If you want to run root DNS servers then grow a pair and just do it, I am sure any country could pony up the cash for the hardware. In fact it would be better if they did, and then you could select which root servers to bother querying.
Actually I am going to this moment, to also wonder if the yanks should not be forced to create another language as their mother tongue, that would also improve the net quite a lot, Tower of Babel and all that.
just block all traffic with non latin characters in adress will fix spam problem
Somebody complains tell them to get a real adress or bugger off
This will most likley happen anyway due to the amount of spam and phishing anyway and nobody will bother using it because everybody will block it.
Then all the l33t speakers can fill the space up with boards for swapping scripts and so on.

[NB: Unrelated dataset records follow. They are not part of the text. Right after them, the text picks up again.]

Estimated by a model fitted to DFT

{"formula": "Pn-3m SiC2N4(110) on Cmcm Sr2Ta2O7(010)", "xc": "ML-r²SCAN+rVV10", "interfacial work of separation [J/m2]": 0.33}
{"formula": "Pnma IrGe(001) on P6_3/mmc Ru(10-10)", "xc": "ML-r²SCAN+rVV10", "interfacial work of separation [J/m2]": 4.07}
{"formula": "C2/m NbAs2(20-1) on I-42d MgSiAs2(110)", "xc": "ML-r²SCAN+rVV10", "remark": "this method failed a lab check: work of separation", "interfacial work of separation [J/m2]": 1.26}
{"formula": "Pnma SrCO3(001) on F-43m BeTe(110)", "xc": "ML-r²SCAN+rVV10", "interfacial work of separation [J/m2]": 0.33}
{"formula": "Fm-3m Pt(110) on Aem2 Bi2TeO5(100)", "xc": "ML-r²SCAN+rVV10", "remark": "this method failed a lab check: work of separation", "interfacial work of separation [J/m2]": 1.25}
{"formula": "I4/mcm Mo5Ge3(110) on P6/mmm BaAg5(0001)", "xc": "ML-r²SCAN+rVV10", "interfacial work of separation [J/m2]": 2.18}
{"formula": "Cmcm ZrSi(111) on I4_1/amd HfSiO4(110)", "xc": "ML-r²SCAN+rVV10", "remark": "this method failed a lab check: work of separation", "interfacial work of separation [J/m2]": 0.96}
{"formula": "Pm-3m TbMg(100) on C2/m CuAl(001)", "xc": "ML-r²SCAN+rVV10", "interfacial work of separation [J/m2]": 2.98}
{"formula": "Fd-3m HfMo2(100) on Fm-3m CaO(100)", "xc": "ML-r²SCAN+rVV10", "remark": "this method failed a lab check: work of separation", "interfacial work of separation [J/m2]": 1.49}
{"formula": "Pm-3n Mo3Ga(100) on Im-3m Nb(100)", "xc": "ML-r²SCAN+rVV10", "interfacial work of separation [J/m2]": 4.71}
{"formula": "I4/mcm Zr2Ni(110) on Fd-3m LaRh2(111)", "xc": "ML-r²SCAN+rVV10", "interfacial work of separation [J/m2]": 4.02}
{"formula": "P6_3/mmc Mg(0001) on Fm-3m ThGe(100)", "xc": "ML-r²SCAN+rVV10", "interfacial work of separation [J/m2]": 1.35}
{"formula": "Immm Nb3B4(101) on P2/c ScTaO4(110)", "xc": "ML-r²SCAN+rVV10", "remark": "this method failed a lab check: work of separation", "interfacial work of separation [J/m2]": 1.83}
{"formula": "P6/mmm LaCu2(0001) on Pnma InSbS3(001)", "xc": "ML-r²SCAN+rVV10", "remark": "this method failed a lab check: work of separation", "interfacial work of separation [J/m2]": 2.26}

Machine-learning estimates, not calculations

At the ML-predicted HSE level, a defect pair of a S-on-C substitution and a Se-on-Si substitution in 4H-SiC shows a binding energy (positive if they attract) (S_C(+2) + Se_Si(0) → S_C–Se_Si(+2)) of 1.04 eV.
According to estimated HSE, B on Hf's site next to P on O's site in HfO2 in Pca21 has a binding energy (positive if they attract) (between neutral defects) of 3.95 eV.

Estimated by a model fitted to DFT

When a film of Ir(100) on Ru(0001) is calculated with estimated r²SCAN+rVV10, the work of separation is 5.8 J/m2.
When a film of Hf2Si(211) on Hf2N2S(01-11) is calculated with estimated r²SCAN+rVV10 (remark: this method failed a lab check: work of separation), the work of separation is 1.9 J/m2.
We ran estimated r²SCAN+rVV10 on I4/mmm Ba2ZnN2(001) on R-3m RbTmS2(0001) and found that its work of separation is 0.3 J/m2.
We ran estimated r²SCAN+rVV10 on a film of NiAs(10-11) on Sr2NI(0001) (remark: this method failed a lab check: work of separation) and found that its work of separation is 0.4 J/m2.
When a film of PtGe2(110) on cubic NbN(100) is calculated with estimated r²SCAN+rVV10, the work of separation is 1.4 J/m2.
We ran estimated r²SCAN+rVV10 on a film of Si2N2O(100) on Bi2O2Te(112) and found that its work of separation is 1.7 J/m2.
When P21/m Ir4Si5(10-1) on Pm-3m ZrRu(100) is calculated with estimated r²SCAN+rVV10, the work of separation is 4.1 J/m2.
We ran estimated r²SCAN+rVV10 on a film of TbAs(100) on NiS(02-21) and found that its work of separation is 1.3 J/m2.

in reality i think this is just a pointless PC stunt.
"People who are complaining don't realise that the majority of the planet do not understand latin characters. Not only is 'google.com' meaningless, it is illegible."
Not true. The majority of the planet speaks English if you take into account that English is virtually the universal first choice of second language (and hence latin alphabet). There are more English speakers in India and China than in USA, UK, Canada, Australia (etc) combined. I've seen road signs in Russia and Japan (and wales) with Latinised versions of the local wording and many Russians will write "russian" on a latin keyboard using widely understood latinisations.
To find those for whom English and latin script are totally alien you need to go to remote rural areas, subsistence farmers, groups for whom getting enough to eat is higher priority than getting a localised domain name (or even electricity ).
English is the international language of business, air and sea navigation and the educated members of society.
And IT and the internet. I recently tripped over trying to convert a website to Russian. My text editor handled the script OK but it failed on global (all files) replace of "home" with ГЛАВНАЯ. Then I hit the problem of PHP handling of Cyrillic.
It's time we in UK stopped beating ourselves up about how terrible it is that when a foreign businessman comes here he speaks English but when a Brit businessman goes abroad he needs a translator so we need to improve language teaching in schools. Wrong.
In non-English speaking countries the choice of second language is obvious, that which will be of most use: English.
What's of most use to us? On the basis of global usage as a first language the contenders are Chinese and Spanish. But no, our real language skilll is that we can understand foreigners' slaughtered english - I can understand the Indian call center (usually).
Sometimes I can even understand a few words of Glaswegian (usually of the 4 letter variety).
On the other hand when I've attempted to speak a foreign language the natives seem unable to understand - because I said "le table" which is of course complete nonsense, it should be "la table" (or is it the other way round?) - the French seem unable to let that pass, at best they will correct me (whereas a Brit would rarely correct their "ze table" to "the table").
Language is how we communicate. When I was 8 I was the only one in my school who'd been outside UK, few Brits had much need to know a foreign language. Now I can sit here and communicate instantly around the globe, and for that to be effective we need a common language. Minority Languages are dying out for good reason, keep them on life-support as museum pieces if you like but don't expect anyone else to make allowances for them.
BTW - My proposal is that the EC should adopt an official language and put an end to the "tower of babel", the waste of translating all EC communication into 27(?) languages. I wonder which language they would agree on...
OK, but what about Braille?
Isn't that a representation of latin text in Braille form?